Karen Waltorp is an anthropologist and filmmaker. She is currently Assistant Professor at Aarhus University, carrying out a collaborative film- and research project ARTlife: Articulations of Life among Afghans in Denmark (AUFF 2017-2020). Her foci are visual anthropology, digital ethnography and collaborative methodologies, studying (with) people with particular attention to how digital media and emerging technologies afford new configurations of personhood of space, adding new dimensions to local environments.
Waltorp works on long-term research projects grounded in ethnographic fieldwork and experimental methodologies, and has carried out recurrent fieldwork in South Africa since 2005 and in Denmark since 2010, with shorter fieldwork trips to Mauritania, France and Iran.
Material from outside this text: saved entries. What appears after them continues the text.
Relaxed structures: AgCu3Al3

In AgCu3Al3, every Al atom was replaced by Ga, Au or Bi. Each began in the structure of AgCu3Al3, and the atoms and the lattice relaxed within its symmetry.

AgCu3Al3 (I4mm), unstable to distortion according to a learned potential, relaxed in r2SCAN:
{"group": "I4mm", "cell": {"a": 3.162, "c": 19.198}, "sites": [["Ag", "2a", 0, 0, 0.5701], ["Al", "2a", 0, 0, 0.1444], ["Al", "2a", 0, 0, 0.4242], ["Al", "2a", 0, 0, 0.727], ["Cu", "2a", 0, 0, 0.2874], ["Cu", "2a", 0, 0, 0.8566], ["Cu", "2a", 0, 0, 0.9903]]}

AgCu3Al3 (I4mm), unstable to distortion according to a learned potential, relaxed in r2SCAN+SOC:
{"group": "I4mm", "cell": {"a": 3.161, "c": 19.199}, "sites": [["Ag", "2a", 0, 0, 0.5701], ["Al", "2a", 0, 0, 0.1444], ["Al", "2a", 0, 0, 0.4242], ["Al", "2a", 0, 0, 0.727], ["Cu", "2a", 0, 0, 0.2874], ["Cu", "2a", 0, 0, 0.8566], ["Cu", "2a", 0, 0, 0.9903]]}

AgCu3Ga3 (I4mm), unstable to distortion according to a learned potential, relaxed in PBEsol:
{"group": "I4mm", "cell": {"a": 3.259, "c": 18.464}, "sites": [["Ag", "2a", 0, 0, 0.5695], ["Cu", "2a", 0, 0, 0.2876], ["Cu", "2a", 0, 0, 0.8565], ["Cu", "2a", 0, 0, 0.9933], ["Ga", "2a", 0, 0, 0.1438], ["Ga", "2a", 0, 0, 0.424], ["Ga", "2a", 0, 0, 0.7252]]}

AgCu3Ga3 (I4mm), unstable to distortion according to a learned potential, relaxed in r2SCAN+SOC:
{"group": "I4mm", "cell": {"a": 3.273, "c": 18.577}, "sites": [["Ag", "2a", 0, 0, 0.5695], ["Cu", "2a", 0, 0, 0.2877], ["Cu", "2a", 0, 0, 0.8563], ["Cu", "2a", 0, 0, 0.9928], ["Ga", "2a", 0, 0, 0.1447], ["Ga", "2a", 0, 0, 0.4238], ["Ga", "2a", 0, 0, 0.7253]]}

AgCu3Ga3 (I4mm), unstable to distortion according to a learned potential, relaxed in HSE06:
{"group": "I4mm", "cell": {"a": 3.263, "c": 19.242}, "sites": [["Ag", "2a", 0, 0, 0.5688], ["Cu", "2a", 0, 0, 0.2886], ["Cu", "2a", 0, 0, 0.8557], ["Cu", "2a", 0, 0, 0.9923], ["Ga", "2a", 0, 0, 0.1448], ["Ga", "2a", 0, 0, 0.424], ["Ga", "2a", 0, 0, 0.7258]]}

AgCu3Au3 (I4mm), relaxed in PBEsol:
{"group": "I4mm", "cell": {"a": 2.846, "c": 25.151}, "sites": [["Ag", "2a", 0, 0, 0.5621], ["Au", "2a", 0, 0, 0.1443], ["Au", "2a", 0, 0, 0.4227], ["Au", "2a", 0, 0, 0.7284], ["Cu", "2a", 0, 0, 0.297], ["Cu", "2a", 0, 0, 0.8534], ["Cu", "2a", 0, 0, 0.9921]]}

AgCu3Au3 (I4mm), relaxed in r2SCAN+SOC:
{"group": "I4mm", "cell": {"a": 2.861, "c": 25.376}, "sites": [["Ag", "2a", 0, 0, 0.5618], ["Au", "2a", 0, 0, 0.1446], ["Au", "2a", 0, 0, 0.4223], ["Au", "2a", 0, 0, 0.7291], ["Cu", "2a", 0, 0, 0.2973], ["Cu", "2a", 0, 0, 0.8534], ["Cu", "2a", 0, 0, 0.9914]]}

AgCu3Au3 (I4mm), relaxed in HSE06:
{"group": "I4mm", "cell": {"a": 2.83, "c": 26.638}, "sites": [["Ag", "2a", 0, 0, 0.5635], ["Au", "2a", 0, 0, 0.1444], ["Au", "2a", 0, 0, 0.4233], ["Au", "2a", 0, 0, 0.7269], ["Cu", "2a", 0, 0, 0.2952], ["Cu", "2a", 0, 0, 0.854], ["Cu", "2a", 0, 0, 0.9928]]}

AgCu3Bi3 (I4mm), unstable to distortion according to a learned potential, relaxed in PBEsol:
{"group": "I4mm", "cell": {"a": 3.361, "c": 24.952}, "sites": [["Ag", "2a", 0, 0, 0.5468], ["Bi", "2a", 0, 0, 0.1225], ["Bi", "2a", 0, 0, 0.4253], ["Bi", "2a", 0, 0, 0.7432], ["Cu", "2a", 0, 0, 0.3123], ["Cu", "2a", 0, 0, 0.8526], ["Cu", "2a", 0, 0, 0.9973]]}

AgCu3Bi3 (I4mm), unstable to distortion according to a learned potential, relaxed in r2SCAN+SOC:
{"group": "I4mm", "cell": {"a": 3.451, "c": 25.127}, "sites": [["Ag", "2a", 0, 0, 0.5424], ["Bi", "2a", 0, 0, 0.1153], ["Bi", "2a", 0, 0, 0.4247], ["Bi", "2a", 0, 0, 0.7504], ["Cu", "2a", 0, 0, 0.3152], ["Cu", "2a", 0, 0, 0.8575], ["Cu", "2a", 0, 0, 0.9945]]}

AgCu3Bi3 (I4mm), unstable to distortion according to a learned potential, relaxed in HSE06:
{"group": "I4mm", "cell": {"a": 3.437, "c": 25.244}, "sites": [["Ag", "2a", 0, 0, 0.5447], ["Bi", "2a", 0, 0, 0.1173], ["Bi", "2a", 0, 0, 0.4254], ["Bi", "2a", 0, 0, 0.7485], ["Cu", "2a", 0, 0, 0.3134], ["Cu", "2a", 0, 0, 0.8579], ["Cu", "2a", 0, 0, 0.9928]]}

AgCu3Ga3 (I4mm), held on the lattice of AgCu3Al3, relaxed in r2SCAN:
{"group": "I4mm", "cell": {"a": 3.162, "c": 19.199}, "sites": [["Ag", "2a", 0, 0, 0.5683], ["Cu", "2a", 0, 0, 0.2894], ["Cu", "2a", 0, 0, 0.8559], ["Cu", "2a", 0, 0, 0.9896], ["Ga", "2a", 0, 0, 0.1466], ["Ga", "2a", 0, 0, 0.4235], ["Ga", "2a", 0, 0, 0.7268]]}

AgCu3Ga3 (I4mm), held on the lattice of AgCu3Al3, relaxed in PBEsol:
{"group": "I4mm", "cell": {"a": 3.181, "c": 18.879}, "sites": [["Ag", "2a", 0, 0, 0.5688], ["Cu", "2a", 0, 0, 0.2887], ["Cu", "2a", 0, 0, 0.8561], ["Cu", "2a", 0, 0, 0.9911], ["Ga", "2a", 0, 0, 0.1452], ["Ga", "2a", 0, 0, 0.4239], ["Ga", "2a", 0, 0, 0.7261]]}

AgCu3Ga3 (I4mm), held on the lattice of AgCu3Al3, relaxed in r2SCAN+SOC:
{"group": "I4mm", "cell": {"a": 3.161, "c": 19.199}, "sites": [["Ag", "2a", 0, 0, 0.5683], ["Cu", "2a", 0, 0, 0.2893], ["Cu", "2a", 0, 0, 0.8559], ["Cu", "2a", 0, 0, 0.9896], ["Ga", "2a", 0, 0, 0.1466], ["Ga", "2a", 0, 0, 0.4235], ["Ga", "2a", 0, 0, 0.7268]]}

AgCu3Ga3 (I4mm), held on the lattice of AgCu3Al3, relaxed in HSE06:
{"group": "I4mm", "cell": {"a": 3.159, "c": 19.655}, "sites": [["Ag", "2a", 0, 0, 0.5684], ["Cu", "2a", 0, 0, 0.2893], ["Cu", "2a", 0, 0, 0.8552], ["Cu", "2a", 0, 0, 0.9903], ["Ga", "2a", 0, 0, 0.1472], ["Ga", "2a", 0, 0, 0.4236], ["Ga", "2a", 0, 0, 0.7261]]}

Relaxed structures: BaIrNiGa

In BaIrNiGa, every Ir atom was replaced by Cu, Zn or Au. Each began in the structure of BaIrNiGa, and the atoms and the lattice relaxed within its symmetry.

BaIrNiGa (R3m), relaxed in PBEsol (our DFT code):
{"group": "R3m", "cell": {"a": 4.244, "c": 16.624}, "sites": [["Ba", "3a", 0, 0, 0.9995], ["Ga", "3a", 0, 0, 0.8088], ["Ir", "3a", 0, 0, 0.5003], ["Ni", "3a", 0, 0, 0.1882]]}

BaIrNiGa (R3m), relaxed in LDA (GPAW):
{"group": "R3m", "cell": {"a": 4.205, "c": 16.527}, "sites": [["Ba", "3a", 0, 0, 0.9986], ["Ga", "3a", 0, 0, 0.8077], ["Ir", "3a", 0, 0, 0.5016], ["Ni", "3a", 0, 0, 0.189]]}

BaIrNiGa (R3m), relaxed in GAM (VASP):
{"group": "R3m", "cell": {"a": 4.388, "c": 16.886}, "sites": [["Ba", "3a", 0, 0, 0.0057], ["Ga", "3a", 0, 0, 0.8123], ["Ir", "3a", 0, 0, 0.493], ["Ni", "3a", 0, 0, 0.1859]]}

BaIrNiGa (R3m), relaxed in r2SCAN+rVV10 (our DFT code):
{"group": "R3m", "cell": {"a": 4.247, "c": 16.82}, "sites": [["Ba", "3a", 0, 0, 0.9993], ["Ga", "3a", 0, 0, 0.8092], ["Ir", "3a", 0, 0, 0.5001], ["Ni", "3a", 0, 0, 0.1883]]}

BaIrNiGa (R3m), relaxed in HSE06 (our DFT code):
{"group": "R3m", "cell": {"a": 4.281, "c": 16.918}, "sites": [["Ba", "3a", 0, 0, 0.0017], ["Ga", "3a", 0, 0, 0.8125], ["Ir", "3a", 0, 0, 0.4967], ["Ni", "3a", 0, 0, 0.1861]]}

BaCuNiGa (R3m), relaxed in r2SCAN (our DFT code):
{"group": "R3m", "cell": {"a": 4.218, "c": 17.064}, "sites": [["Ba", "3a", 0, 0, 0.0009], ["Cu", "3a", 0, 0, 0.495], ["Ga", "3a", 0, 0, 0.1876], ["Ni", "3a", 0, 0, 0.8197]]}

BaCuNiGa (R3m), relaxed in PBEsol (our DFT code):
{"group": "R3m", "cell": {"a": 4.194, "c": 16.722}, "sites": [["Ba", "3a", 0, 0, 0.0006], ["Cu", "3a", 0, 0, 0.4949], ["Ga", "3a", 0, 0, 0.1882], ["Ni", "3a", 0, 0, 0.8194]]}

BaCuNiGa (R3m), relaxed in GAM (VASP):
{"group": "R3m", "cell": {"a": 4.347, "c": 17.514}, "sites": [["Ba", "3a", 0, 0, 0.001], ["Cu", "3a", 0, 0, 0.4964], ["Ga", "3a", 0, 0, 0.1885], ["Ni", "3a", 0, 0, 0.8172]]}

BaCuNiGa (R3m), relaxed in HSE06 (our DFT code):
{"group": "R3m", "cell": {"a": 4.276, "c": 17.01}, "sites": [["Ba", "3a", 0, 0, 0.0014], ["Cu", "3a", 0, 0, 0.5032], ["Ga", "3a", 0, 0, 0.8144], ["Ni", "3a", 0, 0, 0.1779]]}

BaCuNiGa (R3m), relaxed in LDA (SIESTA):
{"group": "R3m", "cell": {"a": 4.138, "c": 16.445}, "sites": [["Ba", "3a", 0, 0, 0.9982], ["Cu", "3a", 0, 0, 0.5053], ["Ga", "3a", 0, 0, 0.8099], ["Ni", "3a", 0, 0, 0.1834]]}

BaZnNiGa (R3m), relaxed in PBEsol (our DFT code):
{"group": "R3m", "cell": {"a": 4.234, "c": 17.148}, "sites": [["Ba", "3a", 0, 0, 0.0024], ["Ga", "3a", 0, 0, 0.1925], ["Ni", "3a", 0, 0, 0.8217], ["Zn", "3a", 0, 0, 0.4865]]}

BaZnNiGa (R3m), relaxed in LDA (GPAW):
{"group": "R3m", "cell": {"a": 4.179, "c": 17.033}, "sites": [["Ba", "3a", 0, 0, 0.0031], ["Ga", "3a", 0, 0, 0.1927], ["Ni", "3a", 0, 0, 0.8215], ["Zn", "3a", 0, 0, 0.4859]]}

BaZnNiGa (R3m), relaxed in GAM (VASP):
{"group": "R3m", "cell": {"a": 4.399, "c": 17.797}, "sites": [["Ba", "3a", 0, 0, 0.0029], ["Ga", "3a", 0, 0, 0.1915], ["Ni", "3a", 0, 0, 0.8213], ["Zn", "3a", 0, 0, 0.4875]]}

BaZnNiGa (R3m), relaxed in r2SCAN+rVV10 (our DFT code):
{"group": "R3m", "cell": {"a": 4.236, "c": 17.375}, "sites": [["Ba", "3a", 0, 0, 0.003], ["Ga", "3a", 0, 0, 0.1928], ["Ni", "3a", 0, 0, 0.8202], ["Zn", "3a", 0, 0, 0.4872]]}

BaZnNiGa (R3m), relaxed in HSE06 (our DFT code):
{"group": "R3m", "cell": {"a": 4.32, "c": 17.361}, "sites": [["Ba", "3a", 0, 0, 0], ["Ga", "3a", 0, 0, 0.8101], ["Ni", "3a", 0, 0, 0.1767], ["Zn", "3a", 0, 0, 0.51]]}

BaAuNiGa (R3m), relaxed in PBEsol (our DFT code):
{"group": "R3m", "cell": {"a": 4.391, "c": 16.519}, "sites": [["Au", "3a", 0, 0, 0.5111], ["Ba", "3a", 0, 0, 0.9985], ["Ga", "3a", 0, 0, 0.8055], ["Ni", "3a", 0, 0, 0.1817]]}

BaAuNiGa (R3m), relaxed in GAM (VASP):
{"group": "R3m", "cell": {"a": 4.575, "c": 16.799}, "sites": [["Au", "3a", 0, 0, 0.4855], ["Ba", "3a", 0, 0, 0.0055], ["Ga", "3a", 0, 0, 0.1981], ["Ni", "3a", 0, 0, 0.8139]]}

BaAuNiGa (R3m), relaxed in HSE06 (our DFT code):
{"group": "R3m", "cell": {"a": 4.453, "c": 16.79}, "sites": [["Au", "3a", 0, 0, 0.4939], ["Ba", "3a", 0, 0, 0.9993], ["Ga", "3a", 0, 0, 0.1908], ["Ni", "3a", 0, 0, 0.8191]]}

BaAuNiGa (R3m), relaxed in LDA (SIESTA):
{"group": "R3m", "cell": {"a": 4.349, "c": 16.215}, "sites": [["Au", "3a", 0, 0, 0.4895], ["Ba", "3a", 0, 0, 0.0021], ["Ga", "3a", 0, 0, 0.1964], ["Ni", "3a", 0, 0, 0.8152]]}

BaCuNiGa (R3m), held on the lattice of BaIrNiGa, relaxed in r2SCAN (our DFT code):
{"group": "R3m", "cell": {"a": 4.266, "c": 16.942}, "sites": [["Ba", "3a", 0, 0, 0.9998], ["Cu", "3a", 0, 0, 0.4957], ["Ga", "3a", 0, 0, 0.1869], ["Ni", "3a", 0, 0, 0.8207]]}

BaCuNiGa (R3m), held on the lattice of BaIrNiGa, relaxed in PBEsol (our DFT code):
{"group": "R3m", "cell": {"a": 4.244, "c": 16.624}, "sites": [["Ba", "3a", 0, 0, 0.0004], ["Cu", "3a", 0, 0, 0.5043], ["Ga", "3a", 0, 0, 0.8126], ["Ni", "3a", 0, 0, 0.1796]]}

BaCuNiGa (R3m), held on the lattice of BaIrNiGa, relaxed in GAM (VASP):
{"group": "R3m", "cell": {"a": 4.388, "c": 16.882}, "sites": [["Ba", "3a", 0, 0, 0.0007], ["Cu", "3a", 0, 0, 0.4956], ["Ga", "3a", 0, 0, 0.191], ["Ni", "3a", 0, 0, 0.8159]]}

BaCuNiGa (R3m), held on the lattice of BaIrNiGa, relaxed in HSE06 (our DFT code):
{"group": "R3m", "cell": {"a": 4.282, "c": 16.914}, "sites": [["Ba", "3a", 0, 0, 0.0016], ["Cu", "3a", 0, 0, 0.5032], ["Ga", "3a", 0, 0, 0.8142], ["Ni", "3a", 0, 0, 0.1779]]}

BaCuNiGa (R3m), held on the lattice of BaIrNiGa, relaxed in LDA (SIESTA):
{"group": "R3m", "cell": {"a": 4.201, "c": 16.39}, "sites": [["Ba", "3a", 0, 0, 0.0005], ["Cu", "3a", 0, 0, 0.4956], ["Ga", "3a", 0, 0, 0.1886], ["Ni", "3a", 0, 0, 0.8184]]}

Relaxed point defects in ScVO4 (I41/amd)

Each is one defect in a periodic cell, named by the atoms that it adds and removes. Nearby atoms may have rearranged, and its site needn't be the most stable one. Unless it was free, the lattice is the bulk crystal's, which may come from another functional.

Mg in place of one Sc atom (MgO48Sc11V12, charge +1), loosely relaxed in r2SCAN:
72
Lattice="6.7808 -6.7808 0 3.3904 -3.3904 9.1748 -3.3904 -10.1712 3.0583" pbc="T T T"
V 3.358 -5.08 0.759
Sc 0.094 -1.602 0.793
O 0.066 -3.766 1.063
O 3.914 -10.681 1.905
O 3.29 -6.375 1.886
O 3.319 -3.771 1.857
V -0.2 -4.982 2.182
Sc 3.397 -8.417 2.369
O -1.311 -8.467 2.693
O 1.295 -1.71 2.714
O 4.822 -11.424 2.804
O 5.474 -8.453 2.78
O 1.296 -8.416 2.759
O -1.253 -11.865 3.406
O 1.372 -11.853 3.41
O 0.953 -5.017 3.416
V -0.032 -8.428 3.827
Sc 3.323 -5.055 3.768
V 6.792 -8.493 3.857
O 3.395 -13.901 4.219
Mg 3.232 -11.843 4.158
O 3.314 -9.75 4.186
O 3.387 -7.134 4.25
O 3.396 -16.519 4.269
O -0.02 -9.74 4.935
O 6.827 -7.177 4.942
O -0.081 -7.102 4.913
O 6.747 -9.807 4.961
V 3.363 -15.179 5.346
V 3.381 -8.479 5.312
Sc -0.003 -11.844 5.377
Sc 6.851 -11.849 5.568
O 4.732 -11.859 5.735
O 2.14 -5.049 5.707
O 4.76 -5.06 5.788
O 2.072 -11.822 5.945
O 2.024 -15.212 6.408
O 2.072 -8.506 6.405
O 4.699 -8.545 6.415
O 4.663 -15.224 6.476
Sc -0.022 -8.501 6.832
V 3.44 -5.093 6.848
V 3.471 -11.873 6.92
Sc 6.789 -8.489 6.891
O -0.032 -13.175 7.268
O -0.098 -10.557 7.346
O 6.902 -13.194 7.361
O 6.776 -10.596 7.405
O 3.412 -6.458 7.835
O 3.497 -13.197 7.988
O 3.449 -3.843 8.035
O 3.547 -10.6 8.065
Sc 3.436 -8.507 8.286
Sc 3.42 -15.266 8.42
V -0.004 -11.903 8.413
V 6.847 -11.914 8.502
O 1.35 -8.653 8.755
O 5.47 -8.474 8.806
O 5.523 -15.146 8.87
O 8.081 -8.5 8.878
O 1.36 -11.961 9.432
O 5.478 -18.819 9.521
O 8.177 -11.854 9.545
O 5.577 -12.046 9.652
V 6.858 -15.405 9.863
Sc 3.414 -11.901 9.962
O 3.453 -16.579 10.384
O 3.444 -13.955 10.395
O 3.303 -9.758 10.42
O 6.713 -16.785 10.759
Sc 6.767 -18.738 11.494
V 3.462 -15.268 11.492

Mg in place of one Sc atom (MgO128Sc31V32, charge -1), loosely relaxed in r2SCAN:
192
Lattice="-13.5616 0 0 0 -13.5616 0 -6.7808 -6.7808 12.2331" pbc="T T T"
O -11.503 -8.476 0.346
O -8.871 -8.476 0.333
O -4.688 -8.477 0.332
O -2.056 -8.479 0.348
O -11.479 -1.694 0.329
O -8.856 -1.694 0.327
O -4.703 -1.696 0.329
O -2.08 -1.697 0.327
V -10.17 -11.868 0.764
V -3.396 -11.87 0.765
Mg -13.559 -8.478 0.783
Sc -6.78 -8.476 0.765
V -10.168 -5.082 0.764
V -3.393 -5.084 0.764
Sc -13.561 -1.696 0.762
Sc -6.78 -1.695 0.765
O -13.564 -13.169 1.197
O -6.784 -13.179 1.2
O -6.784 -10.556 1.201
O -13.564 -10.538 1.179
O -13.562 -6.413 1.176
O -6.781 -6.395 1.2
O -13.562 -3.783 1.199
O -6.782 -3.771 1.201
O -10.169 -13.181 1.857
O -3.393 -13.184 1.857
O -10.166 -10.561 1.863
O -3.397 -10.563 1.864
O -10.164 -6.391 1.861
O -3.395 -6.392 1.861
O -10.167 -3.77 1.858
O -3.391 -3.771 1.858
V -6.782 -11.868 2.297
V -13.562 -11.837 2.273
Sc -10.196 -8.476 2.285
Sc -3.367 -8.477 2.285
V -13.56 -5.117 2.272
V -6.78 -5.084 2.296
Sc -10.173 -1.694 2.293
Sc -3.39 -1.696 2.293
O -8.094 -8.475 2.728
O -5.469 -8.475 2.724
O -14.874 -1.695 2.725
O -12.25 -1.694 2.723
O -8.093 -1.694 2.729
O -5.47 -1.694 2.727
O -14.911 -8.477 2.813
O -12.217 -8.476 2.806
O -8.094 -11.87 3.39
O -5.469 -11.871 3.388
O -14.874 -11.847 3.383
O -12.249 -11.847 3.381
O -14.872 -5.108 3.382
O -12.247 -5.107 3.381
O -8.092 -5.082 3.389
O -5.467 -5.082 3.387
V -13.561 -15.257 3.819
V -6.781 -15.256 3.824
Sc -10.182 -11.863 3.82
Sc -3.382 -11.863 3.82
V -13.561 -8.477 3.84
V -6.78 -8.476 3.816
Sc -10.18 -5.088 3.82
Sc -3.379 -5.089 3.82
O -10.178 -13.944 4.255
O -3.386 -13.944 4.255
O -10.152 -9.793 4.268
O -3.414 -9.794 4.268
O -10.151 -7.158 4.268
O -3.413 -7.158 4.269
O -10.177 -3.006 4.254
O -3.385 -3.007 4.254
O -13.561 -13.946 4.913
O -6.78 -13.943 4.915
O -6.779 -9.789 4.913
O -6.779 -7.163 4.914
O -13.56 -3.008 4.912
O -6.78 -3.009 4.914
O -13.558 -9.789 4.95
O -13.56 -7.166 4.951
Sc -13.563 -11.857 5.338
Sc -13.562 -5.097 5.337
V -10.177 -15.256 5.351
V -3.384 -15.257 5.35
Sc -6.782 -11.863 5.355
V -10.166 -8.476 5.352
V -3.395 -8.476 5.352
Sc -6.781 -5.088 5.355
O -15.639 -11.869 5.786
O -11.486 -11.869 5.787
O -8.862 -11.87 5.787
O -4.703 -11.87 5.788
O -15.639 -5.082 5.784
O -11.486 -5.082 5.787
O -8.861 -5.081 5.786
O -4.702 -5.081 5.788
O -15.635 -15.257 6.447
O -11.485 -15.257 6.45
O -8.857 -15.257 6.431
O -4.702 -15.257 6.431
O -15.646 -8.477 6.452
O -11.475 -8.476 6.454
O -8.856 -8.476 6.451
O -4.704 -8.476 6.453
Sc -13.561 -15.257 6.881
Sc -6.78 -15.256 6.887
V -16.951 -11.868 6.881
V -10.174 -11.868 6.881
Sc -13.561 -8.476 6.876
Sc -6.78 -8.475 6.881
V -16.95 -5.083 6.88
V -10.173 -5.084 6.88
O -13.563 -17.332 7.313
O -6.782 -17.342 7.309
O -13.563 -13.181 7.313
O -6.782 -13.169 7.308
O -13.563 -10.553 7.331
O -6.783 -10.551 7.31
O -13.563 -6.398 7.329
O -6.782 -6.399 7.309
O -16.947 -17.334 7.975
O -10.174 -17.334 7.975
O -16.947 -13.18 7.974
O -10.174 -13.181 7.975
O -16.947 -10.555 7.974
O -10.176 -10.555 7.974
O -16.946 -6.397 7.972
O -10.175 -6.398 7.973
Sc -16.963 -15.257 8.424
Sc -10.16 -15.257 8.425
V -13.562 -11.872 8.411
V -6.781 -11.861 8.409
Sc -16.956 -8.476 8.408
Sc -10.169 -8.476 8.408
V -13.562 -5.08 8.411
V -6.781 -5.09 8.41
O -14.873 -15.256 8.85
O -12.25 -15.256 8.848
O -8.092 -15.256 8.811
O -5.47 -15.257 8.808
O -14.876 -8.475 8.849
O -12.249 -8.475 8.847
O -8.095 -8.476 8.849
O -5.469 -8.475 8.848
O -8.099 -18.672 9.494
O -5.462 -18.671 9.491
O -14.873 -18.642 9.507
O -12.25 -18.642 9.506
O -14.873 -11.872 9.508
O -12.249 -11.873 9.506
O -8.099 -11.843 9.493
O -5.461 -11.842 9.491
Sc -16.955 -18.636 9.941
Sc -10.168 -18.638 9.942
V -13.561 -15.257 9.942
V -6.78 -15.257 9.922
Sc -16.955 -11.875 9.941
Sc -10.167 -11.877 9.942
V -13.562 -8.476 9.938
V -6.781 -8.476 9.946
O -16.973 -16.568 10.378
O -10.151 -16.57 10.378
O -16.972 -13.944 10.38
O -10.15 -13.945 10.381
O -16.948 -9.787 10.372
O -10.177 -9.789 10.372
O -16.949 -7.162 10.373
O -10.177 -7.164 10.374
O -6.78 -16.61 10.944
O -6.779 -13.905 10.945
O -13.561 -16.569 11.038
O -13.56 -13.946 11.039
O -13.561 -9.788 11.033
O -6.78 -9.789 11.036
O -13.561 -7.165 11.035
O -6.78 -7.164 11.037
Sc -13.564 -18.646 11.468
Sc -6.783 -18.622 11.477
V -16.983 -15.257 11.489
V -10.137 -15.259 11.489
Sc -13.562 -11.867 11.468
Sc -6.781 -11.893 11.477
V -16.949 -8.475 11.465
V -10.173 -8.477 11.465
O -18.259 -18.653 11.9
O -8.87 -18.655 11.899
O -15.639 -18.648 11.903
O -11.49 -18.65 11.905
O -18.257 -11.858 11.9
O -15.636 -11.863 11.903
O -11.488 -11.865 11.905
O -8.868 -11.859 11.898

She is the co-convener of the European Association for Social Anthropologists’ Future Anthropologies Network since 2016, working towards an engaged, interventionist, and public anthropology. She has published in numerous international journals, including Ethnos, Journal of Visual Anthropology, International Communication Gazette, Journal of media and communications research on digital-visual anthropology, social media and ‘the flow of images’; on migration, gender, kinship, racialization, and Islam in Europe; as well as on methodology, epistemology, and politics of representation.
Waltorp is visiting scholar in February-March with Sarah Pink at the Emerging Technologies Lab, Monash University, working on a co-edited book An Anthropology of Futures and Technologies (under contract with Bloomsbury), an upcoming EASA panel, and other network-related activities in the Future Anthropologies Network. Her monograph Why Muslim Women and Smartphones: Mirror Images fuses the above-mentioned fields, and is published 20.02.2020 by Bloomsbury, with an Australian book launch on 18th March.